* Document passage:
Monday, June 7,2010 11:53
by Khalid Amayreh PIC&Ikhwanweb

Part I

Under the Jordanian rule, the most important concern for the Jordanian authorities was loyalty to the King and his Hashemite family. The King was nearly ‘God on earth’ and the entire country, including the media, the security forces and the people orbited around his figure. Hence, the claim often made that Jordan was a king with a country, rather than a country with a king.
 
Connections to the King and the  Mukhabarat (or the intelligence apparatus)  would automatically put one in a preferential position. Shouting “Ya'ish Jalalat al Malik” (Long Live the King), would give one an automatic certificate of good conduct. No wonder, by today’s standards,  it was a despotic regime based on sycophancy, favouritism and  nepotism.

The Jordanian regime never really made genuine efforts to push back recurrent Israeli incursions, forays and raids on Palestinian population centres in the West Bank, let alone liberate occupied Palestine.  Indeed, the Commander-in-Chief of the Jordanian army in the late 1940s, when Israel was created, and up until March 1, 1956, was a British officer by the name of John Baggot Glubb who came to be known among Palestinians and East Bank  Jordanians as Glubb Pasha, an honorary title.  So, who in his right mind would have expected a British officer to fight the Jews on behalf of the Arabs?

* Using the information:
**a.** Until what date did John Baggot Glubb serve as Commander-in-Chief of the Jordanian army, according to the article on Jordanian rule?
**b.** Using the article on Jordanian rule, explain in one to three sentences why the claim was often made that Jordan was a king with a country, rather than a country with a king.
**c.** Decide whether each of these statements agrees with the article on Jordanian rule, answering yes or no and quoting the deciding words: (i) Connections to the intelligence apparatus gave a person an advantage. (ii) The Jordanian regime made genuine efforts to push back Israeli raids in the West Bank. (iii) "Glubb Pasha" included an honorary title.

* Information supplied:
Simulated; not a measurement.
{"formula": "Zr5Ti2In5", "space_group": "C2/m", "property": "magnetic ground state among collinear orders", "method": {"name": "r²SCAN", "program": "dft", "known_error": "On metals with no moment on V to Ni or in an f shell in our tests, it told rightly whether a magnet has a net moment or is an antiferromagnet in 4 of 7, gave moments to 7 of 18 that have no magnetic order, and made weak magnets' moments several times too large. Its competing phases and elements may have used any of our builds. Put on one zero, their energies agreed within 0.13 meV per atom in nine of ten, but about one magnetic run in fifty ended in another state."}, "notes": ["The moments are spins alone, and a site's is that within a sphere whose radius is about 0.4 of its atom's shortest bond.", "A label such as Zr2 counts that element's sites, in the structure's order.", "r²SCAN can give a metal moments that are too large, or that the real one lacks, and can choose the wrong order."], "caution": "Some of these results are doubtful; see the notes after them.", "structure": {"cell": {"a": 15.265, "b": 3.372, "c": 11.413, "beta": 118.37}, "sites": [["Zr", "2a", 0, 0, 0], ["Zr", "4i", 0.0708, 0, 0.754], ["Zr", "4i", 0.2638, 0, 0.255], ["Ti", "4i", 0.1718, 0, 0.5065], ["In", "2d", 0, 0.5, 0.5], ["In", "4i", 0.3288, 0, -0.0035], ["In", "4i", 0.3949, 0, 0.7323]], "relaxed_in": "r²SCAN", "starting_structure": "a calculated one from the Alexandria database"}, "values": {"magnetic_order": "antiferromagnetic", "kind_of_order_is_decided_in_this_method": true, "net_moment_μB_per_formula_unit": 0.0, "site_moments_μB": {"Zr2": [0.06, -0.06], "Ti": [0.94, -0.94]}, "list_of_orders": [{"order": "the ground state's order (spins opposed in half of the Ti–Ti pairs at 2.99 Å, none at 5.17 Å and none at 10.17 Å)", "energy_meV_per_magnetic_atom": -47}, {"order": "spins opposed in half of the Ti–Ti pairs at 2.99 Å, none at 5.17 Å and all at 10.17 Å", "energy_meV_per_magnetic_atom": -47}, {"order": "spins opposed in half of the Ti–Ti pairs at 2.99 Å, all at 5.17 Å and none at 10.17 Å", "energy_meV_per_magnetic_atom": -47}, {"order": "spins opposed in none of the Ti–Ti pairs at 2.99 Å, all at 5.17 Å and none at 10.17 Å (0.2 μB on Ti)", "energy_meV_per_magnetic_atom": -1.9}, {"order": "parallel spins (0.1 μB on Ti)", "energy_meV_per_magnetic_atom": 0}]}, "ground_state": {"method": "r²SCAN", "program": "dft", "energy_above_hull_meV_per_atom": 74}, "notes_on_the_results": {"notes": ["By their coarse meshes of k-points, the list's energies can be several meV off.", "Spins are opposed in half of the Ti–Ti pairs at 2.98 Å and in all at 3.37 Å. The spins form (110) layers 1.1 to 2.1 Å apart, two up and two down.", "This is the lowest state found from 21 collinear starts. The list's distances and energies, per Ti, are from rougher runs with fewer k-points, on one structure close to the final one. With the two compared states relaxed and with the full k-points, this state lies 65 meV per Ti below parallel spins.", "In its magnetic order, a distortion strains the crystal by up to 0.2% and shifts atoms by up to 0.03 Å, which is averaged out in the structure that is given."]}}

* Answers by item:
**a.** March 1, 1956.

**b.** The claim was made because the King was nearly "God on earth" and everything orbited around his figure. This included the entire country, with its media, security forces and people.

**c.** (i) Yes: "would automatically put one in a preferential position". (ii) No: "never really made genuine efforts to push back recurrent Israeli incursions, forays and raids". (iii) Yes: "Glubb Pasha, an honorary title".